**Quoted passage**
##############################

Define the linear regression model in matrix form as $$ \mathbf{Y} = \mathbf{X} \beta + \varepsilon, $$ where the variance of $\varepsilon$ is $\sigma$.

I am interested in approximating $E[\text{Cov}[A|\mathbf{X}]]$ defined by

$$ E[\text{Cov}[\hat \beta|\mathbf{X}]] = E\bigg[\frac{\sigma^2}{n} \bigg(\frac{\mathbf{X}^T\mathbf{X}}{n}\bigg)^{-1}\bigg] = \frac{\sigma^2}{n} E\bigg[\bigg(\frac{\mathbf{X}^T\mathbf{X}}{n}\bigg)^{-1}\bigg]. $$

The probability limit of $\mathbf{X}^T\mathbf{X}/n$ is $$ \text{plim}_{n\to \infty} \bigg(\frac{\mathbf{X}^T\mathbf{X}}{n}\bigg) = Q, $$ where $Q$ is a constant positive definite matrix (see Econometric Analysis by William Greene, eq. 4-19). So the probability limit of the inverse $(\mathbf{X}^T\mathbf{X}/n)^{-1}$ is $$ \text{plim}_{n\to \infty} \bigg(\frac{\mathbf{X}^T\mathbf{X}}{n}\bigg)^{-1} = Q^{-1}. $$

For large $n$, I am interested in approximating $E[\text{Cov}[\hat \beta|\mathbf{X}]]$ by using the probability limit, that is, saying something like $$ E[\text{Cov}[\hat \beta|\mathbf{X}]] \approx \frac{\sigma^2}{n} Q^{-1}, \quad \quad \text{or} \quad \quad E[\text{Cov}[\hat \beta|\mathbf{X}]] \sim \frac{\sigma^2}{n} Q^{-1}. $$ I have various questions regarding the validity of doing this.

##############################

**Work item**
According to the passage on the linear regression model, which book and equation number are cited for the statement that the probability limit of $\mathbf{X}^T\mathbf{X}/n$ is $Q$?

**Supplied material**
##############################

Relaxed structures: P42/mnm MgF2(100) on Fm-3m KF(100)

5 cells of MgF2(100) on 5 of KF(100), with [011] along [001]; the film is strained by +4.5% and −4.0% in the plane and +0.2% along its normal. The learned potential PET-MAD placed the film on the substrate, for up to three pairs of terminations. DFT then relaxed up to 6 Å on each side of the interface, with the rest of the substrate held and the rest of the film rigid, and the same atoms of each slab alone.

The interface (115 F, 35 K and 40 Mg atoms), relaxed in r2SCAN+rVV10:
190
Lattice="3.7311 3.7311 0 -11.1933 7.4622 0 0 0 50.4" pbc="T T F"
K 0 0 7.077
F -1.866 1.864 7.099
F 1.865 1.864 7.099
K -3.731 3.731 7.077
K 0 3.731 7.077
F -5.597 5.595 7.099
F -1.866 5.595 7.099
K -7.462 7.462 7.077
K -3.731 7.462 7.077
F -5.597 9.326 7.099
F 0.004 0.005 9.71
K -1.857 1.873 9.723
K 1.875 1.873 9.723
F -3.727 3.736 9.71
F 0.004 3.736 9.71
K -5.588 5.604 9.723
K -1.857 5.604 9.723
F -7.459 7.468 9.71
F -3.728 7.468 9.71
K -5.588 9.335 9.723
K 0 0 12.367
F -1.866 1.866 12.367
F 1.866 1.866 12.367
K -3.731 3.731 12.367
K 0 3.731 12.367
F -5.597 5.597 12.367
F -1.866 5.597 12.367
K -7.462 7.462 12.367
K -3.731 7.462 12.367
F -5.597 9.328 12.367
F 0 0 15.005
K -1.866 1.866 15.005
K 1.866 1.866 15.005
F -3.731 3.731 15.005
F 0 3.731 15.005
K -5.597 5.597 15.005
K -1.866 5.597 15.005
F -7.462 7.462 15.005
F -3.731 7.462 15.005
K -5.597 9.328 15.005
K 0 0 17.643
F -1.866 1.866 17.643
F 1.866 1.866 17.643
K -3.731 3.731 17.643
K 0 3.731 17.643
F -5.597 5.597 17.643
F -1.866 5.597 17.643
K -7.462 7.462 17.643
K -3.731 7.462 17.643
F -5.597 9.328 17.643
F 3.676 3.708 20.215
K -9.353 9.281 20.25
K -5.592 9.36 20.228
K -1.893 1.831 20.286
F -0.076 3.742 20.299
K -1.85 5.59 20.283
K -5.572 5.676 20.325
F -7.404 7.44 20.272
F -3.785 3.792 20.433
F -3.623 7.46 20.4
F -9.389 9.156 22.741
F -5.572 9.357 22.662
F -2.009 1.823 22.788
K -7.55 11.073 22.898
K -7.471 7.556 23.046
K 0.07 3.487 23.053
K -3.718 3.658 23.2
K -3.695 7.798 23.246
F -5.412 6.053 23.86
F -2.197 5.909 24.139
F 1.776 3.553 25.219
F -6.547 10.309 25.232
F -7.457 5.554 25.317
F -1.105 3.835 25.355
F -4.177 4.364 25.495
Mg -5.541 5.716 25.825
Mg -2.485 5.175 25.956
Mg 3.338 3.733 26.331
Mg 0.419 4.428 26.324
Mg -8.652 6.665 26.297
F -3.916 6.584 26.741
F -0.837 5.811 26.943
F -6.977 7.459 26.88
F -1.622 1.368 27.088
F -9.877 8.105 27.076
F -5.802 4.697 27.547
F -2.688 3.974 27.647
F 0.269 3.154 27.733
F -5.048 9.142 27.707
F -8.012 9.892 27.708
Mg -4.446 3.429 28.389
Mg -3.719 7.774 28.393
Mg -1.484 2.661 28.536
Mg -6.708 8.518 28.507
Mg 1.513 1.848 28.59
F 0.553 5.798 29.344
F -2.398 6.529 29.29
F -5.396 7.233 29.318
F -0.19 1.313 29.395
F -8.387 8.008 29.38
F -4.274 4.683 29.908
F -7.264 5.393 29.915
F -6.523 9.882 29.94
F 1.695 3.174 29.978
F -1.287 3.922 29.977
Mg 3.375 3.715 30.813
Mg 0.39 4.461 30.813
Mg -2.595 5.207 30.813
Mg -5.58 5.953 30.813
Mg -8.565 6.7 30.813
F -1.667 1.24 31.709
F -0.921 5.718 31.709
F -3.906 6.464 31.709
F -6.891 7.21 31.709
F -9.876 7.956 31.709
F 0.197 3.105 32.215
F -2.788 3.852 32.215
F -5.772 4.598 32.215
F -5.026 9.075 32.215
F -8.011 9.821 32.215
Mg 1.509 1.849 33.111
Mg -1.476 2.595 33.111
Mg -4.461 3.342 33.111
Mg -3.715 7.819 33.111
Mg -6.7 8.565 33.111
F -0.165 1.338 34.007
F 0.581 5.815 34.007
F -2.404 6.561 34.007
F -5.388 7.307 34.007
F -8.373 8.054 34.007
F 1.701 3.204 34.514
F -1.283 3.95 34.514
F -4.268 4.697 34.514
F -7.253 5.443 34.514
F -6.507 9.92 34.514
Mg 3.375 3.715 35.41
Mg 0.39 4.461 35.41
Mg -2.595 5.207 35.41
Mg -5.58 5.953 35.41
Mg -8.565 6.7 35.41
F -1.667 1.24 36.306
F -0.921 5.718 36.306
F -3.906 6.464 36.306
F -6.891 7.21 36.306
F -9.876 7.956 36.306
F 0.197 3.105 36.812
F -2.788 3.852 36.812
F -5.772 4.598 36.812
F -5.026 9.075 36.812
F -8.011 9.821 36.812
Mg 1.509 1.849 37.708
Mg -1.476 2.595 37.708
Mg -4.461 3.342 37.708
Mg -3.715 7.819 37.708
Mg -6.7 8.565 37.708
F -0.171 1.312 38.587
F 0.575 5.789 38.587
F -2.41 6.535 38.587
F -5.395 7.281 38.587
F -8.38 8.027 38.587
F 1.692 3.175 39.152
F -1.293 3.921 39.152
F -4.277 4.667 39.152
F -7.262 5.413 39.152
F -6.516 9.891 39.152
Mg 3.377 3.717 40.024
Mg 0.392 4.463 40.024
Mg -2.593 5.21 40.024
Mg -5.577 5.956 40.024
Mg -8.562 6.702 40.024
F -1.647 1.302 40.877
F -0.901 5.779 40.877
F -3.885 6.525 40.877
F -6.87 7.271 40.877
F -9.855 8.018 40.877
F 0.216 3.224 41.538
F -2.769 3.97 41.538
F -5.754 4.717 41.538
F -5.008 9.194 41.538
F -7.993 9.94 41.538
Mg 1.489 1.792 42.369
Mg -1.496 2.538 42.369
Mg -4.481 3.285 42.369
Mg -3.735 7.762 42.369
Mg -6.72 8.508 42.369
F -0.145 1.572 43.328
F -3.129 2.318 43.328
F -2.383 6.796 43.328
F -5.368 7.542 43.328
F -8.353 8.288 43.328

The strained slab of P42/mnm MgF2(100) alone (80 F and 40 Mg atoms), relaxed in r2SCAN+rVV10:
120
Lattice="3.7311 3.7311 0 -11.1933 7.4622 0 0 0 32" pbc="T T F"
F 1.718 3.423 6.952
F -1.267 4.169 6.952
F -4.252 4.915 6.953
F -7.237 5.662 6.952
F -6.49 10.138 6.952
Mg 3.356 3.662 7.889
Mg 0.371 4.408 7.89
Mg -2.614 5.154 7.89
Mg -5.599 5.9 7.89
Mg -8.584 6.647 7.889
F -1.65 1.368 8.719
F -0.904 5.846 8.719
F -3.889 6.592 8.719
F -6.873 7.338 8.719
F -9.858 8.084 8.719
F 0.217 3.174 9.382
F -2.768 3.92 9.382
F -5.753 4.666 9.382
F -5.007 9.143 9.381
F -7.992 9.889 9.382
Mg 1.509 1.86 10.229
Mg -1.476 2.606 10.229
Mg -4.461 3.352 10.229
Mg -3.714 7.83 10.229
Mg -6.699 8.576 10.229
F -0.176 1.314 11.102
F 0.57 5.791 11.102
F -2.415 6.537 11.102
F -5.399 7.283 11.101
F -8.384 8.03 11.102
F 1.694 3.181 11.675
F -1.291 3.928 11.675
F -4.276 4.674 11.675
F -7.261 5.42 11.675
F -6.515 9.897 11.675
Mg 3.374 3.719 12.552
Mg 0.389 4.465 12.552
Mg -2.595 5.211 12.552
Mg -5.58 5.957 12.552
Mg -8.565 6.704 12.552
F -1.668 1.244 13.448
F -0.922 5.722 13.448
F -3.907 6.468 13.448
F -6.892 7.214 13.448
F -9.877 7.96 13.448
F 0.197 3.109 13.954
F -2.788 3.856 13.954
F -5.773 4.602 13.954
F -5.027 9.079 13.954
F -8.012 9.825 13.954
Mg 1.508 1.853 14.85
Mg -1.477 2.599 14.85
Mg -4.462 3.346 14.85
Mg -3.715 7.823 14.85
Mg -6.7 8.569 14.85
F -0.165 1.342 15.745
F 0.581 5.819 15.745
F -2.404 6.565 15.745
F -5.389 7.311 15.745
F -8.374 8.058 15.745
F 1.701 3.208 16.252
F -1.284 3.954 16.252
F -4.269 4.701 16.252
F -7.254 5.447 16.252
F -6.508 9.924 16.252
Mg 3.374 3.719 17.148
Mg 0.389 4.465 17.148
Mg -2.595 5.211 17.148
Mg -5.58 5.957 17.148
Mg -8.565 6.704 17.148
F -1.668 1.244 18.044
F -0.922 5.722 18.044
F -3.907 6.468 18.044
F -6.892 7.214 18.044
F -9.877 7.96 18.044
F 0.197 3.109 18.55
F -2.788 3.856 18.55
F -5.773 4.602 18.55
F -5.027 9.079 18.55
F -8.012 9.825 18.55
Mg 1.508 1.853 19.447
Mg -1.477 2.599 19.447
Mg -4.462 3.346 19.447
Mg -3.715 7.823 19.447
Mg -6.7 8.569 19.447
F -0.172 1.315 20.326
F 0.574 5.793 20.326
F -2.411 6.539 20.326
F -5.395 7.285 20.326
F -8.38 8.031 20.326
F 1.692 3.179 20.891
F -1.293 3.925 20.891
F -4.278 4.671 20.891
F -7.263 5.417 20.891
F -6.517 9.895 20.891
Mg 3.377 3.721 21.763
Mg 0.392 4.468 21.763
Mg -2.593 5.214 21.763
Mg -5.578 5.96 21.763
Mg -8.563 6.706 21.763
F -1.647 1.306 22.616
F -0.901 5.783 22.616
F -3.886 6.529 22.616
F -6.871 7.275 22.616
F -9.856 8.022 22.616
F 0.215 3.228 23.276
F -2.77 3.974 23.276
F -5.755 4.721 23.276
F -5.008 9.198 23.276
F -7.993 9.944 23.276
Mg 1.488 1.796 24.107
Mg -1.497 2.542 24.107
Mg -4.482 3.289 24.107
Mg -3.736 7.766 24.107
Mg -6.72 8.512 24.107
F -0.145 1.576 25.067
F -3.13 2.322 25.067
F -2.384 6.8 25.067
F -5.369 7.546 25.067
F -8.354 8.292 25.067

##############################

**Answer for the task**
Econometric Analysis by William Greene, eq. 4-19.